Commercial borrowers are leaning heavily on their credit lines, according to data released last week by the Risk Management Association and Automated Financial Systems Inc. Fourth quarter statistics showed the composite average utilization rate under lines of credit jumped to 47.5 percent, up 18.6 percent from a year earlier. “The percentage of middle market loans on nonaccrual rose for the eighth consecutive quarter, and is now 1.5 percent of total outstanding balances,” the report states, a year-over-year increase of 127 percent. Loans 30-89 days past due doubled to 1.25 percent in the same period.
“It’s safe to say that with the Lehman event, conditions really changed,” says Risk Management Association president and CEO Kevin Blakely. Banks have been anticipating this weakness, and have been adding to their loan loss reserves since early 2008. Reserve building “comes in three waves,” notes Blakely. “First there’s the optimistic wave, then the wave when banks realize they really have some problems.” During the third wave, banks see a turnaround but continue to build reserves “as a clean-up.”

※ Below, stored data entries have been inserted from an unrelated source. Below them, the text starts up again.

Ga 6.199 1.859 13.414
O 1.991 0.098 13.534
Ga 6.757 8.243 13.547
O 8.043 2.108 13.62
O 6.008 3.667 13.693
Al 0.059 4.053 13.697
Zn 4.134 4.15 13.784
Al 7.837 4.086 13.846
O 6.583 10.035 13.797
O 1.301 2.87 14.087
Al 0.719 7.05 14.276
O 9.734 10.029 14.425
Ga 9.467 0.951 14.588
O 9.56 4.033 14.619
O 7.524 5.602 14.814
Al 3.757 7.494 14.813
O 4.236 5.712 15.036
O 5.54 1.365 15.125
O 5.796 7.619 15.101
O 3.385 9.296 15.088
Al 2.032 10.484 15.156
O 2.114 6.781 15.263
O 10.356 7.283 15.335
Al 6.508 10.852 15.325
O 3.327 3.437 15.514
Al 5.907 5.796 15.641
Al 8.798 6.496 15.751
O 8.101 0.38 15.921
O 10.569 1.909 15.903
Al 1.483 2.521 15.86
Al 2.588 5.133 15.904
Al 9.984 9 15.923
O 0.707 9.664 16.048
O 2.324 0.964 16.058
O 0.895 4.286 16.148
O 8.306 8.224 16.093
Al 4.835 2.707 16.172
Al 9.895 3.578 16.413
O 5.87 4.133 16.499
O 5.776 9.822 16.529
Al 6.628 8.226 16.73
Al 4.109 9.366 16.715
O 8.178 2.886 16.972
O 9.062 5.191 16.958
O 4.128 7.665 17.031
O 6.758 6.387 17.186
Al 7.391 4.427 17.379
Al 8.085 1.226 17.481
O 2.728 5.33 17.645
O 4.398 1.956 17.668
O 2.974 10.201 17.654
O 1.639 2.534 17.823
Al 1.207 9.626 17.776
Al 2.771 1.029 17.922
O 10.288 9.122 18.134
O 10.402 3.466 18.242
Al 1.28 4.351 18.247
Al 2.972 7 18.176
O 1.502 7.967 18.245
O 6.644 0.661 18.344
O 9.461 0.811 18.515
O 6.941 8.564 18.453
O 1.006 0.2 18.614
Al 0.031 1.808 18.582
O 0.228 5.74 18.621
Al 7.353 6.861 18.922
Al 9.571 5.071 18.959
Al 10.853 7.45 18.959
O 7.589 4.801 19.107
O 9.094 6.877 19.084
Al 5.222 1.605 19.216
Al 6.492 10.105 19.34
Al 9.547 10.238 19.371
O 3.498 0.953 19.68
O 3.559 6.848 19.82
O 4.889 9.368 19.755
O 2.018 4.252 20.056
O 6.08 6.494 20.116
O 5.989 2.985 20.172
O 0.589 1.887 20.287
O 8.031 10.038 20.255
Al 1.117 0.136 20.488
O 5.806 0.52 20.625
Al 6.255 4.763 20.552
O 2.268 9.731 20.647
O 9.852 4.729 20.691
O 0.274 7.525 20.683
Al 5.016 7.845 20.705
Al 3.923 10.527 20.694
Al 3.013 5.524 20.828
O 10.552 10.335 20.778
Al 1.418 3.06 21.232
Al 6.636 1.869 21.486
O 4.472 4.758 21.544
Al 0.104 5.86 21.525
Al 1.828 8.136 21.55
O 6.31 8.517 21.834
O 1.856 6.253 21.93
Al 7.673 9.559 21.931
O 8.307 2.402 21.968
O 3.718 8.076 21.998
O 7.255 4.969 22.098
Al 8.952 4.256 22.158
O 1.138 0.379 22.284
O 2.795 2.462 22.266
O 0.506 3.995 22.387
O 4.044 10.897 22.528
Al 10.727 10.181 22.58
Al 4.208 3.431 22.69
O 9.199 9.069 22.689
O 7.195 0.133 22.841
O 9.826 6.061 22.765
O 5.689 2.486 22.854
Al 2.599 0.825 23.045
O 0.909 8.823 23.035
Al 8.531 1.376 23.427
Al 6.797 5.808 23.582
Al 9.322 7.518 23.55
Al 4.296 8.154 23.61
Al 5.512 10.865 23.579
O 10.046 0.523 23.831
O 9.325 3.793 23.938
O 5.149 6.546 23.968
Al 0.086 3.986 24.054
O 7.69 7.189 24.187
O 5.495 9.25 24.339
O 4.123 3.585 24.45
O 2.164 0.603 24.696
Al 5.777 2.625 24.747
O 2.93 8.052 24.704
O 7.596 1.958 24.835
O 6.693 4.532 24.834
Al 1.089 8.397 24.776
O 5.148 0.943 24.904
O 0.954 5.167 25.008
O 10.345 7.699 24.972
O 0.552 2.612 25.077
Al 0.44 0.767 25.178
Al 6.759 8.365 25.321
O 8.063 9.577 25.328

Loan default rates will continue to climb through 2008 and into 2010, along with middle market bankruptcies. The weakness in the construction sector “stands out remarkably,” Blakely says, including builders, contractors, and suppliers in residential and commercial real estate. For now, this crunch “is still not 1990, 1991, or even 2001, but we are at an early stage,” cautions Blakely.
Fresh lending is holding up fairly well, meanwhile. “It’s surprising how much new money is going out,” he says. “Each quarter was higher than the level seen in the fourth quarter of 2007—a hair above $100 billion in third-quarter of 2008 and a hair below $100 billion in the fourth quarter. And that excludes draw-downs of existing credit lines.” The perception of frozen credit arises from the shutdown of the capital markets, Blakely believes. “Before the capital markets closed, banks accounted for about 40 percent and the capital markets 60 percent. Today everybody’s rushing back to the banks, but they don’t have the capacity.”